Your task: Using the court opinion about the insurance premium note, explain in one to three sentences why the appellant refused to pay the note.

Page excerpt:

***

This suit was brought on a promissory note of appellant to appellee for $375, dated August 10, 1882, and due September 1, 1883. It was agreed that under the general issue, any good defense might be shown as under an appropriate special plea. There was a trial by jury, verdict for plaintiff, and judgment thereon for $413.
The note was given for the premium on six policies of insurance, numbered respectively, in regular order, from 22,122 to 22,127 inclusive, for $12,000 in all, and running for five years from the date of the applications, which was the same as that of the note. Appellant was a large farmer, owning some twelve hundred acres of land, on which, besides bis own, he pastured a considerable number of cattle belonging to other parties. The first in order of these policies was for $10,200, and covered, among other things, “his horses, mules, colts and cattle on the farm or in the neighborhood,” insuring them for $3,200 against loss by “fire, lightning and tornado.”
In April, 1883, a storm billed twenty-four head of cattle on the place, of which only two belonged to appellant. The loss on these was adjusted at $60, and settled by a credit of that amount indorsed on the note July 26, 1883; but because the company declined to pay him for the others, and for no other reason, according to his own statement, he refused to pay his premium note, or any part of it.
The defense rested on the allegation that the company’s agents who took it, promised him insurance upon ah the stock on the place, to whomsoever belonging, and fraudulently represented that his application, prepared by them, was so made; that he signed those papers in consideration of and reliance upon that promise and representation; that he is a German, unable to read or write English, and did not know, until the company refused to pay for the agisted cattle killed, that the application and policy did not cover them; and that within a reasonable time thereafter he rescinded the contract and returned all the policies.
It appears that the arrangement for insurance was made with Hr. Sherratt, then the general agent, and since January 1887, assistant secretary of the company. Hr. John O’Dowd was with him, but what particular relation he sustained to it was not stated. He was not a witness on the trial, and Hr. Sherratt did not know where he was, but testified that though he might have said something during the preliminary conversations, the whole of the negotiation and transaction was between appellant and himself. After they had gone over the place together and looked at the buildings and other property, of which he made memoranda, they returned to appellant’s dwelling house, and there the papers were made out by Sherratt and signed by appellant. Several others were there, who heard different portions of the- conversation at different places, and testified to their recollection of its substance.

***

Provided information:
Q: What does ML-r2SCAN with HSE06 band edges give for a missing oxygen atom (v_O) in monoclinic Ce2O2(O2) (space group C2/m, #12) (remark: further charges may be stable)?
A: The transition level ε(−/0) measured from the VBM is 3.14 eV.

Q: What does ML-DD-RSH-CAM give for a missing nitrogen atom (v_N) in tetragonal Pr7ScAl8N16 (space group I-42d, #122) (remark: further charges may be stable; 4f levels left out)?
A: The transition level ε(−/0) measured from the VBM is 3.33 eV.

Q: What does ML-DD-RSH-CAM give for a gallium antisite on the selenium site (Ga_Se) in tetragonal AgGaSe2 (silver gallium selenide) (space group I-42d, #122) (remark: further charges may be stable)?
A: The transition level ε(−/0) measured from the VBM is 1.47 eV.

Q: What does ML-r2SCAN with HSE06 band edges give for a lithium substitutional on mercury (Li_Hg) in orthorhombic ordered Mg0.75Hg0.25S (space group Pmn21, #31) (remark: further charges may be stable)?
A: The transition level ε(−/0) measured from the VBM is 0.89 eV.

Q: What does ML-DFT-HSE06 give for Mn on Mg's site in SrMgB2O5 (space group P21/c) (remark: further charges may be stable)?
A: The transition level ε(−/0) measured from the VBM is 5.79 eV.

Q: What does ML-DFT-HSE06 give for Al on Sn's site in Ag2CdSnSeS3 (space group Cm) (remark: further charges may be stable)?
A: The transition level ε(−/0) measured from the VBM is 0.06 eV.

Task: estimate the ML-DFT-HSE06 result for Co on P's site in RhSbP (space group P21/c) (remark: further charges may be stable).
Answer: transition level ε(−/0) measured from the VBM 0.21 eV

Q: What does ML-DFT-HSE06 give for interstitial Ca in Ca2GeP2 (space group Cmc21) (remark: further charges may be stable)?
A: The transition level ε(−/0) measured from the VBM is 0.90 eV.

Q: What does ML-DD-RSH-CAM give for a chlorine antisite on the scandium site (Cl_Sc) in monoclinic Sc2OCl3 (space group C2/m, #12) (remark: further charges may be stable)?
A: The transition level ε(−/0) measured from the VBM is 1.34 eV.

Q: What does ML-r2SCAN with HSE06 band edges give for a gallium substitutional on germanium (Ga_Ge) in topaz-type Al2GeO4F2 (remark: further charges may be stable)?
A: The transition level ε(−/0) measured from the VBM is 2.16 eV.

Task: estimate the ML-r2SCAN with HSE06 band edges result for B on Ge's site in Ge5Si11 (space group P1) (remark: further charges may be stable).
Answer: transition level ε(−/0) measured from the VBM 0.02 eV

Q: What does ML-DFT-HSE06 give for a cobalt substitutional on zirconium (Co_Zr) in tetragonal Zr3GeO8 (space group I-42m, #121) (remark: further charges may be stable)?
A: The transition level ε(−/0) measured from the VBM is 0.98 eV.

Q: What does ML-r2SCAN with HSE06 band edges give for a beryllium substitutional on boron (Be_B) in orthorhombic Al4Cd3Sn3B2O18 (space group C222, #21) (remark: further charges may be stable)?
A: The transition level ε(−/0) measured from the VBM is 1.28 eV.

Task: estimate the ML-DFT-HSE06 result for a palladium substitutional on germanium (Pd_Ge) in orthorhombic Cu2HgGeS4 (space group Pmn21, #31) (remark: further charges may be stable).
Answer: transition level ε(−/0) measured from the VBM 0.48 eV

Task: estimate the ML-DFT-HSE06 result for an aluminum substitutional on titanium (Al_Ti) in monoclinic TiO2 (titanium dioxide) (space group P21/c, #14) (remark: further charges may be stable).
Answer: transition level ε(−/0) measured from the VBM 0.58 eV

Task: estimate the ML-r2SCAN+rVV10 with HSE06 band edges result for a germanium substitutional on arsenic (Ge_As) in orthorhombic B2BiAs (space group Pcc2, #27) (remark: further charges may be stable).
Answer: transition level ε(−/0) measured from the VBM 0.01 eV

Task: estimate the ML-r2SCAN with HSE06 band edges result for a nitrogen substitutional on oxygen (N_O) in monoclinic Li3SbO4 (lithium orthoantimonate) (space group P2/c, #13) (remark: further charges may be stable).
Answer: transition level ε(−/0) measured from the VBM 2.31 eV

Task: estimate the ML-r2SCAN+rVV10 with HSE06 band edges result for a scandium antisite on the selenium site (Sc_Se) in monoclinic BaScSe3 (space group C2/m, #12) (remark: further charges may be stable).
Answer: transition level ε(−/0) measured from the VBM 1.51 eV

Task: estimate the ML-r2SCAN+rVV10 with HSE06 band edges result for N on S's site in MnCr2S4 (space group Pbca) (remark: further charges may be stable).
Answer: transition level ε(−/0) measured from the VBM 0.23 eV

Task: estimate the ML-DFT-HSE06 result for a thulium substitutional on calcium (Tm_Ca) in cubic Ca3VS4 (space group P-43m, #215) (remark: further charges may be stable; 4f levels left out).
Answer: transition level ε(−/0) measured from the VBM 2.88 eV

Q: What does ML-DFT-HSE06 give for Y on In's site in In3AlP4 (space group P-43m) (remark: further charges may be stable)?
A: The transition level ε(−/0) measured from the VBM is 2.32 eV.

Task: estimate the ML-r2SCAN+rVV10 with HSE06 band edges result for Nb on Ge's site in Sr2GeSe4 (space group Ama2) (remark: further charges may be stable).
Answer: transition level ε(−/0) measured from the VBM 2.45 eV

Task: estimate the ML-DFT-HSE06 result for Te on Cd's site in ZnCd3Te4 (space group Amm2) (remark: further charges may be stable).
Answer: transition level ε(−/0) measured from the VBM 1.31 eV

Q: What does ML-r2SCAN+rVV10 with HSE06 band edges give for a palladium substitutional on tin (Pd_Sn) in monoclinic Sc2SnTe4 (space group C2/m, #12) (remark: further charges may be stable)?
A: The transition level ε(−/0) measured from the VBM is 0.02 eV.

- AgCa₂AlS₄ in I4̄2m, Agᵢ diffusion, ion charge: 1, path: the easiest: ML-r²SCAN on a learned potential's paths diffusion energy barrier 0.08 eV
- KAsP2O7 in C2, K migration by the vacancy mechanism, charge: 2, path: the easiest: ML-r²SCAN on a learned potential's paths diffusion energy barrier 0.81 eV
- Zn₂Ge₂SbP₃ in C2, Zn vacancy (V(Zn)) diffusion, ion charge: 2, path: the easiest: ML-r²SCAN on a learned potential's paths diffusion energy barrier 1.30 eV
- fcc Pd, Pdᵢ diffusion, path: the easiest: ML-r²SCAN on a learned potential's paths diffusion energy barrier 0.30 eV
- Li₄RhSnO₆ in C2, Li vacancy (V(Li)) diffusion, ion charge: 3, path: the easiest: ML-HSE06 on a learned potential's paths diffusion energy barrier 0.51 eV
- Sr₅Ta₄O₁₅ in P3̄c1, Sr vacancy (V(Sr)) diffusion, ion charge: 2, path: the easiest: ML-r²SCAN on a learned potential's paths diffusion energy barrier 0.69 eV
- La₃Ge in Pm3̄m, La vacancy (V(La)) diffusion, path: the easiest: ML-r²SCAN on a learned potential's paths diffusion energy barrier 0.39 eV
- Mg₃Hg₂Se₅ in F4̄3m, Mgᵢ diffusion, ion charge: 2, path: the easiest: ML-HSE06 on a learned potential's paths diffusion energy barrier 0.81 eV
- BaSr3Si2 in Pmc21, Si migration by the vacancy mechanism, path: the easiest: ML-HSE06 on a learned potential's paths diffusion energy barrier 1.49 eV
- Ba₁₈Ta₄Sn₃Te₁₅Se₁₈ in C2, Te vacancy (V(Te)) diffusion, ion charge: -2, path: the easiest: ML-HSE06 on a learned potential's paths diffusion energy barrier 1.07 eV
- Ti₂VHg in P4₂/mmc, Hg vacancy (Vac(Hg)) diffusion, path: the easiest: ML-r²SCAN on a learned potential's paths diffusion energy barrier 1.35 eV
- ScGaO₃ in Pnma, O vacancy (V(O)) diffusion, ion charge: -2, path: the easiest: ML-r²SCAN on a learned potential's paths diffusion energy barrier 0.63 eV
- TcSbO₂F₈ in P2₁/c, Oᵢ diffusion, ion charge: 2, path: the easiest: ML-HSE06 on a learned potential's paths diffusion energy barrier 0.84 eV
- MgWSiO6 in Pca21, O migration by the vacancy mechanism, charge: -2, path: the easiest: ML-r²SCAN on a learned potential's paths diffusion energy barrier 1.21 eV
- TaIn₄Si₆N₄ in C2/m, N vacancy (V(N)) diffusion, path: the easiest: ML-r²SCAN on a learned potential's paths diffusion energy barrier 1.96 eV
- Hf₃GeO₈ in P1, O vacancy (V(O)) diffusion, ion charge: -2, path: the easiest: ML-r²SCAN on a learned potential's paths diffusion energy barrier 0.68 eV
- Ru(NO₃)₂ in P2₁/c, Ru vacancy (V(Ru)) diffusion, ion charge: 2, path: the easiest: ML-r²SCAN+rVV10 on a learned potential's paths diffusion energy barrier 2.36 eV
- Ba₂MgSb₄Se₂O₆F₁₈ in Pmm2, F vacancy (V(F)) diffusion, ion charge: -1, path: the easiest: ML-r²SCAN+rVV10 on a learned potential's paths diffusion energy barrier 0.36 eV
- Bi2Se3 in Pnma, Se migration by the vacancy mechanism, charge: -2, path: the easiest: ML-r²SCAN+rVV10 on a learned potential's paths diffusion energy barrier 0.68 eV
- Cs₄TeS₅ in P2₁/m, Teᵢ diffusion, ion charge: 1, path: the easiest: ML-r²SCAN on a learned potential's paths diffusion energy barrier 0.49 eV
- AlPSe₃S in P1, Se vacancy (V(Se)) diffusion, ion charge: 2, path: the easiest: ML-r²SCAN+rVV10 on a learned potential's paths diffusion energy barrier 1.03 eV
- Sr₃HfGe₂O₉ in P3̄m1, Hf vacancy (V(Hf)) diffusion, ion charge: 2, path: the easiest: ML-HSE06 on a learned potential's paths diffusion energy barrier 3.49 eV
- Ag₂BeGeS₄ in Pmn2₁, Ag vacancy (V(Ag)) diffusion, ion charge: 1, path: the easiest: ML-r²SCAN on a learned potential's paths diffusion energy barrier 0.48 eV
- CaGa₂O₄ in Pnma, O vacancy (V(O)) diffusion, ion charge: -2, path: the easiest: ML-r²SCAN on a learned potential's paths diffusion energy barrier 0.78 eV
- CuO in Fm3̄m, Cu vacancy (V(Cu)) diffusion, ion charge: 2, path: the easiest: ML-HSE06 on a learned potential's paths diffusion energy barrier 0.93 eV
- Mg₂Ge₁₁Ru₃Rh₈ in R3̄m, Ruᵢ diffusion, path: the easiest: ML-r²SCAN on a learned potential's paths diffusion energy barrier 1.16 eV
- Ti₂AlN in P6₃/mmc, Al vacancy (V(Al)) diffusion, path: the easiest: ML-r²SCAN on a learned potential's paths diffusion energy barrier 0.86 eV
- Hf3NiRh2 in P4/mmm, Hf migration by the vacancy mechanism, path: the easiest: ML-r²SCAN on a learned potential's paths diffusion energy barrier 0.93 eV
- Al₃In₅Ga₂P₁₀ in Ima2, Alᵢ diffusion, ion charge: 3, path: the easiest: ML-HSE06 on a learned potential's paths diffusion energy barrier 1.35 eV
- Zr₂O in P4₂/mnm, O vacancy (V(O)) diffusion, path: the easiest: ML-r²SCAN on a learned potential's paths diffusion energy barrier 2.17 eV
- Sr3In2As4 in C2/c, As migration by the vacancy mechanism, charge: -3, path: the easiest: ML-HSE06 on a learned potential's paths diffusion energy barrier 0.79 eV
- C14H8Cl2O2 in P2/c, C migration by the interstitial mechanism, charge: 1, path: the easiest: ML-HSE06 on a learned potential's paths diffusion energy barrier 0.74 eV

largely disordered AlY on an amorphous ZrO2 substrate | ML-r²SCAN (remark: a learned potential made the glass) | unrelaxed work of adhesion: 3.86 J m-2
Re3Y on an amorphous ZrO2 substrate | ML-r²SCAN (remark: a learned potential made the glass) | unrelaxed work of adhesion: 3.60 J m-2
crystalline Ta3AlN4 on an amorphous SiO2 substrate | ML-r²SCAN (remark: a learned potential made the glass) | unrelaxed work of adhesion: 1.19 J m-2
crystalline VN on amorphous Al2O3 with 7 O/nm² between them | ML-r²SCAN (remark: a learned potential made the glass) | unrelaxed work of adhesion: 2.91 J m-2
largely disordered BeHf on amorphous HfO2 | ML-r²SCAN (remark: a learned potential made the glass) | unrelaxed work of adhesion: 4.09 J m-2
Re3Bi on an amorphous HfSiO4 substrate, with 4.5 interfacial O atoms per nm² | ML-r²SCAN (remark: a learned potential made the glass) | unrelaxed work of adhesion: 0.96 J m-2
Pd3Co on an amorphous HfO2 substrate | ML-r²SCAN (remark: a learned potential made the glass) | unrelaxed work of adhesion: 1.38 J m-2
Pb3Mo on amorphous HfO2 | ML-r²SCAN (remark: a learned potential made the glass) | unrelaxed work of adhesion: 0.31 J m-2
Cd3Hf on an amorphous SiO2 substrate | ML-r²SCAN (remark: a learned potential made the glass) | unrelaxed work of adhesion: 0.29 J m-2
Pt3Ag on amorphous HfO2 | ML-r²SCAN (remark: a learned potential made the glass) | unrelaxed work of adhesion: 1.28 J m-2
crystalline TaC on amorphous Al2O3 with 7 O/nm² between them | ML-r²SCAN (remark: a learned potential made the glass) | unrelaxed work of adhesion: 1.79 J m-2
Sn3Zn on amorphous HfO2 | ML-r²SCAN (remark: a learned potential made the glass) | unrelaxed work of adhesion: 0.57 J m-2
Ru3Mo on amorphous ZrO2 with 7 O/nm² between them | ML-r²SCAN (remark: a learned potential made the glass) | unrelaxed work of adhesion: 2.42 J m-2
CrY on amorphous SiO2 | ML-r²SCAN (remark: a learned potential made the glass) | unrelaxed work of adhesion: 2.91 J m-2
Pt3Y on amorphous ZrO2 | ML-r²SCAN (remark: a learned potential made the glass) | unrelaxed work of adhesion: 2.55 J m-2
AuZr on amorphous SiO2 | ML-r²SCAN (remark: a learned potential made the glass) | unrelaxed work of adhesion: 1.39 J m-2
V3Zr on an amorphous ZrO2 substrate, with 7 interfacial O atoms per nm² | ML-r²SCAN (remark: a learned potential made the glass) | unrelaxed work of adhesion: 3.24 J m-2
RuW on an amorphous Al2O3 substrate | ML-r²SCAN (remark: a learned potential made the glass) | unrelaxed work of adhesion: 2.03 J m-2
largely disordered MoSr on an amorphous HfSiO4 substrate, with 2 interfacial O atoms per nm² | ML-r²SCAN (remark: a learned potential made the glass) | unrelaxed work of adhesion: 2.63 J m-2
Cd3Ir on an amorphous ZrO2 substrate | ML-r²SCAN (remark: a learned potential made the glass) | unrelaxed work of adhesion: 0.69 J m-2
VTi on amorphous HfO2 with 2 O/nm² between them | ML-r²SCAN (remark: a learned potential made the glass) | unrelaxed work of adhesion: 3.96 J m-2
largely disordered AgRe on an amorphous ZrO2 substrate, with 2 interfacial O atoms per nm² | ML-r²SCAN (remark: a learned potential made the glass) | unrelaxed work of adhesion: 1.89 J m-2
Au3Zr on amorphous SiO2 | ML-r²SCAN (remark: a learned potential made the glass) | unrelaxed work of adhesion: 0.48 J m-2
crystalline W3TaN4 on amorphous Al2O3 | ML-r²SCAN (remark: a learned potential made the glass) | unrelaxed work of adhesion: 1.14 J m-2
Pb3Zr on an amorphous Al2O3 substrate | ML-r²SCAN (remark: a learned potential made the glass) | unrelaxed work of adhesion: 0.43 J m-2
TiPt on amorphous SiO2 | ML-r²SCAN (remark: a learned potential made the glass) | unrelaxed work of adhesion: 1.96 J m-2
Zn3Mo on amorphous HfO2 with 4.5 O/nm² between them | ML-r²SCAN (remark: a learned potential made the glass) | unrelaxed work of adhesion: 2.63 J m-2
crystalline Nb3IrC4 on amorphous ZrO2 with 4.5 O/nm² between them | ML-r²SCAN (remark: a learned potential made the glass) | unrelaxed work of adhesion: 3.31 J m-2
Cr3V on an amorphous HfO2 substrate | ML-r²SCAN (remark: a learned potential made the glass) | unrelaxed work of adhesion: 3.20 J m-2
Zr3Pt on an amorphous HfSiO4 substrate | ML-r²SCAN (remark: a learned potential made the glass) | unrelaxed work of adhesion: 2.66 J m-2
Mo3V on amorphous HfSiO4 | ML-r²SCAN (remark: a learned potential made the glass) | unrelaxed work of adhesion: 1.81 J m-2
AuZn on an amorphous SiO2 substrate | ML-r²SCAN (remark: a learned potential made the glass) | unrelaxed work of adhesion: 0.17 J m-2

***

Result: The company settled the loss on the two head of cattle that belonged to the appellant but declined to pay him for the others. According to his own statement, that was his only reason for refusing to pay the note or any part of it.